[EXTRACTED TEXT — start]

Maximise Instruction Throughput#

To get the best performance, the hardware needs to do as many calculations as it can in as short a time as possible. Ensuring the right algorithm is used is the most important thing to do here, as detailed in Identifying and Creating Work for the Graphics Core. Once the correct algorithm is chosen, several optimisations can further improve performance, as detailed below.

Trade Precision for Speed#

Unless specifically needed for a particular scenario, precision should liberally be traded for speed. This minimises the use of arithmetic instructions with low throughput, as long as care is taken to ensure there is enough precision to produce acceptable results.

For OpenGL and OpenGL ES, consider using mediump floats whenever practical. These may have optimised paths by requiring less precision, resulting in some reasonable gains in some common instructions.

For OpenCL kernels, always use the -cl-fast-relaxed-math build option, as this enables aggressive compiler optimisations for ﬂoating-point arithmetic which the standard otherwise disallows. This flag will often result in good performance gains at the cost of very little precision. native_* math built-ins should also be used, as they are much faster than their un-preﬁxed variants for the cost of some arithmetic precision.

For RenderScript, enable the pragma operation #pragma rs_fp_relaxed to enable some optimisations or #pragma rs_fp_imprecise to allow the compiler to perform more aggressive optimisations.

Tweak Work for the Graphics Core#

The PowerVR Graphics Core has an impressive arithmetic throughput and fully supports integer and bitwise. Nevertheless, it is still beneficial to avoid instructions that are excessively long or complicated. It is important to remember that all Graphics Cores are optimised for floating point calculations and may achieve better throughputs with them.

The integer path is reasonably fast, especially in combinations of arithmetic (except division) bit-shifts. When tests are needed, it may be possible to process several of those per cycle.

That said, it will normally be faster still to work with floating point. Ideally, the numbers should be float in the first place. For kernels with a lot of arithmetic on comparatively few values per kernel, it may be beneficial to even turn integer values into float and back to integers after calculating. If in doubt, use a profiling compiler as these kinds of gains will be reflected in the cycle count of the kernel.

[EXTRACTED TEXT — finish]

▸ **TASK STATEMENT**: According to the text on instruction throughput above, which build option should always be used for OpenCL kernels?

[AVAILABLE DATA — start]

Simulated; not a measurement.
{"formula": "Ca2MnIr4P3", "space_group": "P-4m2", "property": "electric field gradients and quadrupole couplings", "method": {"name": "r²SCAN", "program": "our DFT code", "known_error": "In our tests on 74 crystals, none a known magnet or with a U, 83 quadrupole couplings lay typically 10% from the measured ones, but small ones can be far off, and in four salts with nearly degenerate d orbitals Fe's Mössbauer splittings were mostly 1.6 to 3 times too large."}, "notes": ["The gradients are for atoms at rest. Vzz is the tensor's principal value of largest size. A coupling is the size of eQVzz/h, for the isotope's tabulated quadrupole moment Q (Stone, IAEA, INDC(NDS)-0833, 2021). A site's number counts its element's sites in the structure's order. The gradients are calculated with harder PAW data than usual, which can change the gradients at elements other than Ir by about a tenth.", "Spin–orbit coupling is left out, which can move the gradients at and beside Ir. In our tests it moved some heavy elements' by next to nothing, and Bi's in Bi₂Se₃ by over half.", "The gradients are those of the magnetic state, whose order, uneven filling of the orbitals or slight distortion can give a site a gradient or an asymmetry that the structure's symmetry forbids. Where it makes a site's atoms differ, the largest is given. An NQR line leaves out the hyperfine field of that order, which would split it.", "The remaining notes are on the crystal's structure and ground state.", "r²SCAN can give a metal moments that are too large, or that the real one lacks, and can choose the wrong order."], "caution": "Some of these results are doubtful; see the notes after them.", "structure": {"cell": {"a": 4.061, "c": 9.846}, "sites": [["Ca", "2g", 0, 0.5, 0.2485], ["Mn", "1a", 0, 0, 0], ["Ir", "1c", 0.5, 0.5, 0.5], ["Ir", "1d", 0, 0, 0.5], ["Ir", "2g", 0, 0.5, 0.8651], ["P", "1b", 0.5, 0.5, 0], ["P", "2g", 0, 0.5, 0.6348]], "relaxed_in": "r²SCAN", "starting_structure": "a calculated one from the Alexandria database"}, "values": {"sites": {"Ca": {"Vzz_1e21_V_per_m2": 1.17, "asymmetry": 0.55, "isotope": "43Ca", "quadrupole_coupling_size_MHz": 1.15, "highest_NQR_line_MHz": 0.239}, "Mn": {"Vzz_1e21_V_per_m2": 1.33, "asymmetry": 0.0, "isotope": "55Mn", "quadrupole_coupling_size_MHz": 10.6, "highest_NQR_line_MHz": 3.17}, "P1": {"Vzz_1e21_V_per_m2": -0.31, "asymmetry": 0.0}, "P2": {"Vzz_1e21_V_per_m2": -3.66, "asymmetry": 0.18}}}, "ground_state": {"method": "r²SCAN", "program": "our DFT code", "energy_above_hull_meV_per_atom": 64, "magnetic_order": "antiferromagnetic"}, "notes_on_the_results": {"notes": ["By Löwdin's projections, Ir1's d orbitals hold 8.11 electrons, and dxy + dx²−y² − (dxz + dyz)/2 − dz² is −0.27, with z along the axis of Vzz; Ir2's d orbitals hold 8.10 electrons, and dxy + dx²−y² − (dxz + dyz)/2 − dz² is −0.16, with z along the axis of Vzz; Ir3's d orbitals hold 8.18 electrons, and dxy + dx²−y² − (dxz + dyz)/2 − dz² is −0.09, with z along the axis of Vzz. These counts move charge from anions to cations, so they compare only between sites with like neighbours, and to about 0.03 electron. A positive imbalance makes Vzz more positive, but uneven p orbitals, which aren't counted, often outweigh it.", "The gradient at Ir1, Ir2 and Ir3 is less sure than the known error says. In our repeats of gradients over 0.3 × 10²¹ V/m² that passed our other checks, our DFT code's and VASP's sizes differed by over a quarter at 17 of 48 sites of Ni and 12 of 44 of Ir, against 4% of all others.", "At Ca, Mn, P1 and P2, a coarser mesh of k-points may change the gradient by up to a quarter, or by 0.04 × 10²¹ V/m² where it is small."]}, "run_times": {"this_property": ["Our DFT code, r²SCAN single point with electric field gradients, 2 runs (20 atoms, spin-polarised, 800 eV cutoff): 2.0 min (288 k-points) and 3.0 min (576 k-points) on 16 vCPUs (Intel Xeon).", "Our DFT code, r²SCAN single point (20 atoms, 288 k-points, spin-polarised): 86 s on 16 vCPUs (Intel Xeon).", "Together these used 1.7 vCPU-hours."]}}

[AVAILABLE DATA — finish]

▸ **RESPONSE TO THIS TASK**: The -cl-fast-relaxed-math option.